- _What the task asks_:
Could you return all of the records exactly as they stand?
________________________
Computed values

| crystal | symmetry | case | functional | remark | result | observed |
|---|---|---|---|---|---|---|
| intermetallic CaBi | P6_3/mmc | +1.6% biaxial strain parallel to (0001) | r2SCAN meta-GGA | doubtful | energy relative to the unstrained structure 4.708 meV per atom | - |
| IrPtSi2 (iridium platinum silicide) | Pmc2_1 | - | vdW-DF-cx | - | cell volume per atom 14.8 A^3/atom | - |
| Ba2AlGa3Se8 (barium aluminum gallium selenide) | Pm | - | DFT (PBEsol) | - | bulk modulus B_0 30 GPa | - |
| ZnBiInS4 (zinc bismuth indium sulfide) | Imma | - | DFT (PBEsol) | doubtful | relative permittivity ε_r (electronic contribution, averaged over directions) 9.328; κ_l,avg (300 K) 2.604 W/mK; average lattice thermal conductivity of the isotopically pure crystal at room temperature 2.608 W/mK; directionally averaged long-wavelength refractive index 3.054 | - |
| chalcostibite copper antimony disulphide | - | - | TASK | - | theoretical E_g (direct) 1.308 eV | smallest direct gap = 1.6 eV (300 K, optical absorption) |
| CsK2BiF6 (cesium potassium bismuth fluoride) | R3 | with the lattice vectors of CsRb2BiF6 | DFT (PBEsol) | - | min. optical phonon freq. at Γ (imag. as negative) 48.65 cm^-1 | - |
| AuGaTe2 | I-42d | +1.2% uniaxial strain along [110] | DFT (PBEsol) | - | min. optical phonon freq. at Γ (imag. as negative) 23.30 cm^-1 | - |
| intermetallic Nb6IrPt | Pm-3 | - | HSE06 hybrid DFT | doubtful: it includes the strain energy of another functional's geometry | heat of formation -0.55 eV per atom | - |
| MgCd2Zn2S5 (magnesium cadmium zinc sulfide) | R3m | - | DFT-LDA | - | theoretical E_g (direct) 1.564 eV | - |
| NbSi2 (niobium disilicide) | Cmcm | - | HSE06 hybrid DFT | - | density of states N(E) averaged over approximately E_F ± 0.2 eV 0.307 states/eV per atom | - |
| PtCoO2 (platinum cobalt oxide) | R-3m | - | DFT (PBEsol) | - | min. optical phonon freq. at Γ (imag. as negative) 161.8 cm^-1 | - |
| 4H-zinc monosulfide | P6_3mc | at 2.5 gigapascals | HSE12s | - | theoretical electronic band gap 3.75 eV | ZnS (4H, P63mc) at ambient pressure: band gap = 3.85 eV |
| Sn4SiGe5 | Imm2 | -1% biaxial strain parallel to (010) | DFT (PBEsol) | - | min. optical phonon freq. at Γ (imag. as negative) 34.20 cm^-1 | - |
| CuCdI3 (copper cadmium iodide) | C2/m | - | r2SCAN+D3(BJ) | - | heat of formation -0.68 eV per atom | - |
| La2Rh4NiPdB2 | I4/mmm | - | r2SCAN meta-GGA | - | a-axis lattice constant 6.034 Å; c 8.400 Å; volumetric mass density 9.514 g/cm³; average nearest-neighbor distance 2.274 Å; min. Ni–1NN distance 2.003 Å; distance from nickel to the furthest atom in its first coordination sphere 2.003 Å | - |
| Ga3Tl3S3Te2Se | P31m | - | rVV10 | - | elastic constant C33 31.46 GPa; elastic constant C44 10.66 GPa; isotropic Poisson ratio (VRH) 0.313 | - |
| intermetallic Ir4Cu3 | R3 | - | DFT (PBEsol) | without LO-TO splitting | maximum zone-center phonon frequency (no LO-TO splitting) 225 cm^-1 | - |
| Co3Mn3Zr3SiGe2 | Imm2 | - | MACE-MPA-0 (machine-learned potential) | - | Voigt–Reuss–Hill shear modulus 62.10 GPa; VRH Young's modulus 163.9 GPa; frequency of the highest optical mode at Γ in the computed cell 309.6 cm^-1; mixing energy relative to ZrMnCoGe and ZrMnCoSi in the F-43m structure 2.647 meV per atom; isotropic Poisson ratio (VRH) 0.319; aggregate compressional wave velocity V_P 5.491 km/s | - |
| Bi2OTe2 | C2/m | - | DD-r2SCANH | - | theoretical electronic band gap 0.70 eV | - |
| SO3 (sulfur(VI) oxide) | P2_1/c | - | r2SCAN+rVV10 | - | cell volume per atom 12.7 A^3/atom | volume = 13.78 Å³/atom (diffraction) |
| intermetallic BaRhZn2 | R-3m | - | DFT (PBEsol) | - | theoretical electronic band gap 0.00 eV | - |
| intermetallic TiTaIr2 | Pm | with the lattice vectors of ZrTaIr2 | DFT-LDA | - | density of states N(E) averaged over approximately E_F ± 0.2 eV 0.748 states/eV per atom; avg. Fermi velocity v_F 3.198 10⁵ m/s | - |
| Ta2HfSnSe8 (tantalum hafnium tin selenide) | C2/m | - | HSE06+D3(BJ) | - | cell volume per atom 23.0 A^3/atom | - |
| intermetallic CaMnSn | P4/nmm | - | optPBE-vdW | - | cell volume per atom 24.6 A^3/atom | volume = 25.16 Å³/atom (diffraction) |
| K2CuGaF6 | C2/m | - | PBEsol+D3(BJ) | - | static relative permittivity 4.4 | - |
| Sc2C (discandium carbide) | P6_3mc | - | DFT (PBEsol) | - | heat of formation -0.49 eV per atom | - |
| 2H-ScCuO2 | P63/mmc | - | r2SCAN0 | - | theoretical electronic band gap 4.71 eV | ScCuO2 (phase not stated): optical gap = 3.3 eV |
| Zr3CuAl3Si2 | P-62m | - | DFT (PBEsol) | - | Voigt–Reuss–Hill shear modulus 80.36 GPa; VRH Young's modulus 201.5 GPa; elastic constant C11 224.0 GPa; elastic constant C12 97.46 GPa; elastic constant C13 91.59 GPa; elastic constant C33 217.0 GPa | - |
| CaAgZnSi2 (calcium silver zinc silicide) | I-4m2 | - | DFT-LDA | - | theoretical electronic band gap 0.00 eV | - |
| Ga4B2As3Sb3 | P3m1 | - | DFT (PBEsol) | - | min. optical phonon freq. at Γ (imag. as negative) 31.54 cm^-1 | - |
| intermetallic Zr6Ti4ZnAg | I4/mmm | - | PET-MAD-S 1.6 (machine-learned potential) | without LO-TO splitting | maximum zone-center phonon frequency (no LO-TO splitting) 208 cm^-1 | - |
| RuRh2Ag | P4/mmm | - | DFT (PBEsol) | - | elastic constant C13 164.4 GPa; elastic constant C33 316.5 GPa; elastic constant C44 121.5 GPa; directionally averaged bare plasma frequency 6.753 eV; unscreened plasma energy in the basal plane 7.263 eV; c-axis unscreened plasma energy 5.595 eV | - |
________________________
- _Solution to this problem_:
Computed values

| crystal | symmetry | case | functional | remark | result | observed |
|---|---|---|---|---|---|---|
| intermetallic CaBi | P6_3/mmc | +1.6% biaxial strain parallel to (0001) | r2SCAN meta-GGA | doubtful | energy relative to the unstrained structure 4.708 meV per atom | - |
| IrPtSi2 (iridium platinum silicide) | Pmc2_1 | - | vdW-DF-cx | - | cell volume per atom 14.8 A^3/atom | - |
| Ba2AlGa3Se8 (barium aluminum gallium selenide) | Pm | - | DFT (PBEsol) | - | bulk modulus B_0 30 GPa | - |
| ZnBiInS4 (zinc bismuth indium sulfide) | Imma | - | DFT (PBEsol) | doubtful | relative permittivity ε_r (electronic contribution, averaged over directions) 9.328; κ_l,avg (300 K) 2.604 W/mK; average lattice thermal conductivity of the isotopically pure crystal at room temperature 2.608 W/mK; directionally averaged long-wavelength refractive index 3.054 | - |
| chalcostibite copper antimony disulphide | - | - | TASK | - | theoretical E_g (direct) 1.308 eV | smallest direct gap = 1.6 eV (300 K, optical absorption) |
| CsK2BiF6 (cesium potassium bismuth fluoride) | R3 | with the lattice vectors of CsRb2BiF6 | DFT (PBEsol) | - | min. optical phonon freq. at Γ (imag. as negative) 48.65 cm^-1 | - |
| AuGaTe2 | I-42d | +1.2% uniaxial strain along [110] | DFT (PBEsol) | - | min. optical phonon freq. at Γ (imag. as negative) 23.30 cm^-1 | - |
| intermetallic Nb6IrPt | Pm-3 | - | HSE06 hybrid DFT | doubtful: it includes the strain energy of another functional's geometry | heat of formation -0.55 eV per atom | - |
| MgCd2Zn2S5 (magnesium cadmium zinc sulfide) | R3m | - | DFT-LDA | - | theoretical E_g (direct) 1.564 eV | - |
| NbSi2 (niobium disilicide) | Cmcm | - | HSE06 hybrid DFT | - | density of states N(E) averaged over approximately E_F ± 0.2 eV 0.307 states/eV per atom | - |
| PtCoO2 (platinum cobalt oxide) | R-3m | - | DFT (PBEsol) | - | min. optical phonon freq. at Γ (imag. as negative) 161.8 cm^-1 | - |
| 4H-zinc monosulfide | P6_3mc | at 2.5 gigapascals | HSE12s | - | theoretical electronic band gap 3.75 eV | ZnS (4H, P63mc) at ambient pressure: band gap = 3.85 eV |
| Sn4SiGe5 | Imm2 | -1% biaxial strain parallel to (010) | DFT (PBEsol) | - | min. optical phonon freq. at Γ (imag. as negative) 34.20 cm^-1 | - |
| CuCdI3 (copper cadmium iodide) | C2/m | - | r2SCAN+D3(BJ) | - | heat of formation -0.68 eV per atom | - |
| La2Rh4NiPdB2 | I4/mmm | - | r2SCAN meta-GGA | - | a-axis lattice constant 6.034 Å; c 8.400 Å; volumetric mass density 9.514 g/cm³; average nearest-neighbor distance 2.274 Å; min. Ni–1NN distance 2.003 Å; distance from nickel to the furthest atom in its first coordination sphere 2.003 Å | - |
| Ga3Tl3S3Te2Se | P31m | - | rVV10 | - | elastic constant C33 31.46 GPa; elastic constant C44 10.66 GPa; isotropic Poisson ratio (VRH) 0.313 | - |
| intermetallic Ir4Cu3 | R3 | - | DFT (PBEsol) | without LO-TO splitting | maximum zone-center phonon frequency (no LO-TO splitting) 225 cm^-1 | - |
| Co3Mn3Zr3SiGe2 | Imm2 | - | MACE-MPA-0 (machine-learned potential) | - | Voigt–Reuss–Hill shear modulus 62.10 GPa; VRH Young's modulus 163.9 GPa; frequency of the highest optical mode at Γ in the computed cell 309.6 cm^-1; mixing energy relative to ZrMnCoGe and ZrMnCoSi in the F-43m structure 2.647 meV per atom; isotropic Poisson ratio (VRH) 0.319; aggregate compressional wave velocity V_P 5.491 km/s | - |
| Bi2OTe2 | C2/m | - | DD-r2SCANH | - | theoretical electronic band gap 0.70 eV | - |
| SO3 (sulfur(VI) oxide) | P2_1/c | - | r2SCAN+rVV10 | - | cell volume per atom 12.7 A^3/atom | volume = 13.78 Å³/atom (diffraction) |
| intermetallic BaRhZn2 | R-3m | - | DFT (PBEsol) | - | theoretical electronic band gap 0.00 eV | - |
| intermetallic TiTaIr2 | Pm | with the lattice vectors of ZrTaIr2 | DFT-LDA | - | density of states N(E) averaged over approximately E_F ± 0.2 eV 0.748 states/eV per atom; avg. Fermi velocity v_F 3.198 10⁵ m/s | - |
| Ta2HfSnSe8 (tantalum hafnium tin selenide) | C2/m | - | HSE06+D3(BJ) | - | cell volume per atom 23.0 A^3/atom | - |
| intermetallic CaMnSn | P4/nmm | - | optPBE-vdW | - | cell volume per atom 24.6 A^3/atom | volume = 25.16 Å³/atom (diffraction) |
| K2CuGaF6 | C2/m | - | PBEsol+D3(BJ) | - | static relative permittivity 4.4 | - |
| Sc2C (discandium carbide) | P6_3mc | - | DFT (PBEsol) | - | heat of formation -0.49 eV per atom | - |
| 2H-ScCuO2 | P63/mmc | - | r2SCAN0 | - | theoretical electronic band gap 4.71 eV | ScCuO2 (phase not stated): optical gap = 3.3 eV |
| Zr3CuAl3Si2 | P-62m | - | DFT (PBEsol) | - | Voigt–Reuss–Hill shear modulus 80.36 GPa; VRH Young's modulus 201.5 GPa; elastic constant C11 224.0 GPa; elastic constant C12 97.46 GPa; elastic constant C13 91.59 GPa; elastic constant C33 217.0 GPa | - |
| CaAgZnSi2 (calcium silver zinc silicide) | I-4m2 | - | DFT-LDA | - | theoretical electronic band gap 0.00 eV | - |
| Ga4B2As3Sb3 | P3m1 | - | DFT (PBEsol) | - | min. optical phonon freq. at Γ (imag. as negative) 31.54 cm^-1 | - |
| intermetallic Zr6Ti4ZnAg | I4/mmm | - | PET-MAD-S 1.6 (machine-learned potential) | without LO-TO splitting | maximum zone-center phonon frequency (no LO-TO splitting) 208 cm^-1 | - |
| RuRh2Ag | P4/mmm | - | DFT (PBEsol) | - | elastic constant C13 164.4 GPa; elastic constant C33 316.5 GPa; elastic constant C44 121.5 GPa; directionally averaged bare plasma frequency 6.753 eV; unscreened plasma energy in the basal plane 7.263 eV; c-axis unscreened plasma energy 5.595 eV | - |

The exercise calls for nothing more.